Lightweight Design Center
Material characterization and -modeling for crash-adapted lightweight designs
To ensure crash properties in the construction and design of vehicles, the use of computer-aided design methods has already established itself in the early phases of product development. In order to guarantee a high quality of the results of the simulation methods used, the material models must meet the high requirements that the calculation of the structures, which are often anisotropic and subjected to high strain rates in the event of a crash, entails.
The selection of suitable material models and the experimental determination of the strain rate- and temperature dependent material parameters is part of the work of the lightweight design group at the Chair of Engineering Design at FAU. The simulation results obtained can be validated with crash tests at component level.
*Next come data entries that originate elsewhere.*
HSEsol run on TiV₄W in F4̄3m, cubic, -1% isotropic strain within the (001) plane finished: cell volume per atom = 13.7 Å^3/atom
HSE06 hybrid DFT run on Ta₂CuCS₂ in P3m1, trigonal finished: E_f = -0.86 eV/atom
MACE-MPA-0 (machine-learned potential) run on rhombohedral lanthanum ferrite, +2.4% isotropic strain within the (0001) plane finished: cell volume per atom = 12.9 Å^3/atom; vs lab value: unstrained LaFeO3 (Pnma): volume = 12.10 Å³/atom (50 K, diffraction)
DFT (PBEsol) run on ZrTa3Zn2 in Fmm2 (remark: without LO-TO splitting) finished: highest optical phonon frequency at Γ = 284 1/cm
r2SCAN meta-GGA run on Sr4Ir4CdInSi2 in I4mm finished: cell volume per atom = 24.4 Å^3/atom
HSE06 hybrid DFT run on zincblende Si₀.₅Ge₀.₅, uniaxial strain ∥ [110]: +1% finished: calculated minimum vertical band gap = 2.482 eV
r2SCAN+D3(BJ) run on Au₃AsSe₄ in P4̄3m, cubic finished: density of electronic states g(E) within roughly 0.2 eV on either side of the Fermi level = 0.537 states/eV per atom
r2SCAN+D3(BJ)-ATM run on Cd3Zn2S4Se in R3m, -1.5% uniaxial strain along [11-20], other dimensions held finished: E_strain = 1.557 meV per atom, σ_uniaxial (tensile > 0) = -1.444 GPa
HSE06 hybrid DFT run on MgWS₄ in P2/c, monoclinic, -1.5% isotropic strain within the (100) plane finished: cell volume per atom = 20.1 Å^3/atom
PET-OMat-S (machine-learned potential) run on PbGe4SSe4 in R3m finished: compression modulus = 34 GPa
optB88-vdW run on W₃MoAl₂C₂ in P3m1, trigonal, at the lattice parameters of Nb₃MoAl₂C₂ finished: calculated VBM–CBM gap = 0.00 eV
MACE-MPA-0 (machine-learned potential) run on Ru5Ag3 in Amm2 finished: cell volume per atom = 15.3 Å^3/atom
DFT (PBEsol) run on Sr₃PbSe₄ in P4/mmm, tetragonal, -0.5% isotropic strain within the (001) plane finished: lowest zone-center optical phonon frequency (negative if imaginary) = 35.91 1/cm
DFT (PBEsol) run on LaNi2In2B in P4/mmm finished: lowest zone-center optical phonon frequency (negative if imaginary) = -59.84 1/cm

Servo-hydraulic high-speed test rig
With the Zwick HTM 5020 servohydraulic high-speed testing system, tensile and puncture tests can be carried out with up to 50 kN load and 20 m/s haul-off speed. This corresponds to achievable strain rates of up to 1000 s-1. For force evaluation of the tests lasting only a few milliseconds, the input signals are recorded and provided at high frequencies of up to 8 MHz. In combination with the GOM Aramis HHS optical evaluation technology, precise stress-strain curves can be created, which form the basis for parameter optimization of material models.
An integrated temperature chamber allows tests from -60° to 150 °C. This allows the test conditions to be adapted to subsequent use and temperature-dependent material behavior to be investigated.
Stereoscopic camera system
The Photron Fastcam stereoscopic camera system is used for the evaluation of component and sample deformation to ensure accurate, non-contact measurement value acquisition. It enables recording rates of up to 750,000 images per second and can be used on both the high-speed inspection system and the drop tower. By means of gray value correlation the occurring strain is determined locally and compared with simulation results.
A drop tower is available for component testing and validation of material models. It can be used for impactor tests at impact speeds of up to 5 m/s. The maximum transferable energy is 200 J. The fracture patterns and deformations of the test and simulation can then be compared and, if necessary, adjusted. This ensures that the material data determined from tensile tests on test specimens also provide correct results at component level.